The problem: Using the article on California's Public Records Act, explain why the state describes the change for local governments as a budget move. Write one to three sentences.

Text excerpt:
↓↓↓

Local government agencies will no longer be required to follow key provisions of California’s Public Records Act in a bill that’s part of the budget state lawmakers approved over the weekend.  As KPCC’s Julie Small reports, Governor Jerry Brown is expected to enact the change—which is less drastic than one he proposed.

California law requires local governments to respond to public requests for information within 10 days. If they’re unable to meet those requests, they have to explain why. Both those requirements are about to be suspended for local governments.  Peter Scheer with the First Amendment Coalition says that creates opportunities for local authorities to cut off public access to information.

“People are going to file public records request for records that they need, and under this new legal language a local city or a county is going to be able to write back and say ‘denied’ and they’re not going to tell you why… and I think that’s just crazy," says Scheer. 

The state maintains this is a budget move, because it has to reimburse local governments for complying with some aspects of records requests. The Department of Finance estimates that exempting local governments from those requirements could save the state tens of millions of dollars a year.

But the Department’s H.D. Palmer says local governments can adopt their own process — and he expects they will.

“We believe that these are best practices that local governments have and will continue to abide by,” says Palmer. 

He says the public still has a legal right to information about local governments—and an expectation they’ll get it.

“If local governments choose not to abide by these best practices, they have to tell everyone publicly in an open meeting, and they could conceivably be leaving themselves open to litigation if they don’t abide by them,” says Palmer.

↑↑↑

Given information:

↓↓↓

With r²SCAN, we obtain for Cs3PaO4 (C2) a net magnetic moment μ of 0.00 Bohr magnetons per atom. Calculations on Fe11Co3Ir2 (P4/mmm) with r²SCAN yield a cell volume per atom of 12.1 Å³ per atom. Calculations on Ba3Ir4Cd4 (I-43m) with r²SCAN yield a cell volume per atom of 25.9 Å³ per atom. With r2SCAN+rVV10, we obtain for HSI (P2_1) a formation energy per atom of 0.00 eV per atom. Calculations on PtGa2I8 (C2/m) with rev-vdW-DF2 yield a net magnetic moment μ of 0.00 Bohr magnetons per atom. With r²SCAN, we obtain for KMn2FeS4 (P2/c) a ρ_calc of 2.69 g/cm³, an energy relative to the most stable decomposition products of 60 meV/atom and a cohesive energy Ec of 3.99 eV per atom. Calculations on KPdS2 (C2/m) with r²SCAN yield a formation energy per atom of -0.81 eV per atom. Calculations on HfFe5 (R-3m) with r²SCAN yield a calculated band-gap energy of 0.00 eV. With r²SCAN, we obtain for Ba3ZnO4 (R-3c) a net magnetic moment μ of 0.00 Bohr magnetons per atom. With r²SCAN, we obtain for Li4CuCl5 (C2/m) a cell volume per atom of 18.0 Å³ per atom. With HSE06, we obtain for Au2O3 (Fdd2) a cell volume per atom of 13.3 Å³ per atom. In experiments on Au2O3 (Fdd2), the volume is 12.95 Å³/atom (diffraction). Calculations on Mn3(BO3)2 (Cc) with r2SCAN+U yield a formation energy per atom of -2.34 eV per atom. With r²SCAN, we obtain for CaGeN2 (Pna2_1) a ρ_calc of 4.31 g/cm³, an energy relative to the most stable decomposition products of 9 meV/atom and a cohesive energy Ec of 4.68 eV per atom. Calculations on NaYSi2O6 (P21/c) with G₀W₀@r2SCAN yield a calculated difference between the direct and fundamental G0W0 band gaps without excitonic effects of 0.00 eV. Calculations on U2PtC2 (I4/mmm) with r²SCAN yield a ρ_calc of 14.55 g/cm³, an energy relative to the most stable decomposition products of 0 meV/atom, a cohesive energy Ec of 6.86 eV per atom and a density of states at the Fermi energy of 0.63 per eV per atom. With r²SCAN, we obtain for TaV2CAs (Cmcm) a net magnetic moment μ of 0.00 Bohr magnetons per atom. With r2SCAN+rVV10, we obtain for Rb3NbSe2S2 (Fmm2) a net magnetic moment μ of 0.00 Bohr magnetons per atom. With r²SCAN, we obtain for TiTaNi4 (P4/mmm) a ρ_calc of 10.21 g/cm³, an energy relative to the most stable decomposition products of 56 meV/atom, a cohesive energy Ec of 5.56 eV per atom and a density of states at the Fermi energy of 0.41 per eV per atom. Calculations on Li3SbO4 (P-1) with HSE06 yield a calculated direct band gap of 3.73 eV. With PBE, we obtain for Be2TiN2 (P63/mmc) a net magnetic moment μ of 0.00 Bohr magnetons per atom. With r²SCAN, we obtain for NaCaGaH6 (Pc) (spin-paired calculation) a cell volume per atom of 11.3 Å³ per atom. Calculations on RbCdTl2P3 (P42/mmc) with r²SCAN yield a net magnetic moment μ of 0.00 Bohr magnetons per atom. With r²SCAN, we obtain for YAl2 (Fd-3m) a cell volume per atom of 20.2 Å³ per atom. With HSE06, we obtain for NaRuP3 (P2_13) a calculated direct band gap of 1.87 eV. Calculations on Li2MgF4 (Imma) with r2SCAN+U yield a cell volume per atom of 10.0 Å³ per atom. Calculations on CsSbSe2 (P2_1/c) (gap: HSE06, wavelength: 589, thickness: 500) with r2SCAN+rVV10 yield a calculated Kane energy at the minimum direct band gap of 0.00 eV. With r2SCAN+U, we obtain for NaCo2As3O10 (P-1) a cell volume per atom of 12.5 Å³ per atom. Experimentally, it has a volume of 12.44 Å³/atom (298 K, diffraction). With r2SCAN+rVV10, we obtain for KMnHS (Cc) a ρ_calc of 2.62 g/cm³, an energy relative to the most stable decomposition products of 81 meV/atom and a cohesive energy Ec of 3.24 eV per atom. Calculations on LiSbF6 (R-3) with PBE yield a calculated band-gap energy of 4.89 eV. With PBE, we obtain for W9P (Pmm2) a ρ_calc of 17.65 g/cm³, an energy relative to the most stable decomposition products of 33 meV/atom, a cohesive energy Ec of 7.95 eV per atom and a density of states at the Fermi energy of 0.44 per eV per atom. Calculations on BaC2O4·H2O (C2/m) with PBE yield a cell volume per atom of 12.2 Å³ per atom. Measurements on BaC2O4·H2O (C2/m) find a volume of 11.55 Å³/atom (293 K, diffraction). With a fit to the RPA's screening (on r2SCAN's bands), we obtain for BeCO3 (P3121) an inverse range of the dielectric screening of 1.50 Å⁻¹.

↑↑↑

Solution for this problem: The state calls it a budget move because it has to reimburse local governments for complying with some aspects of records requests. The Department of Finance estimates that exempting local governments from those requirements could save the state tens of millions of dollars a year.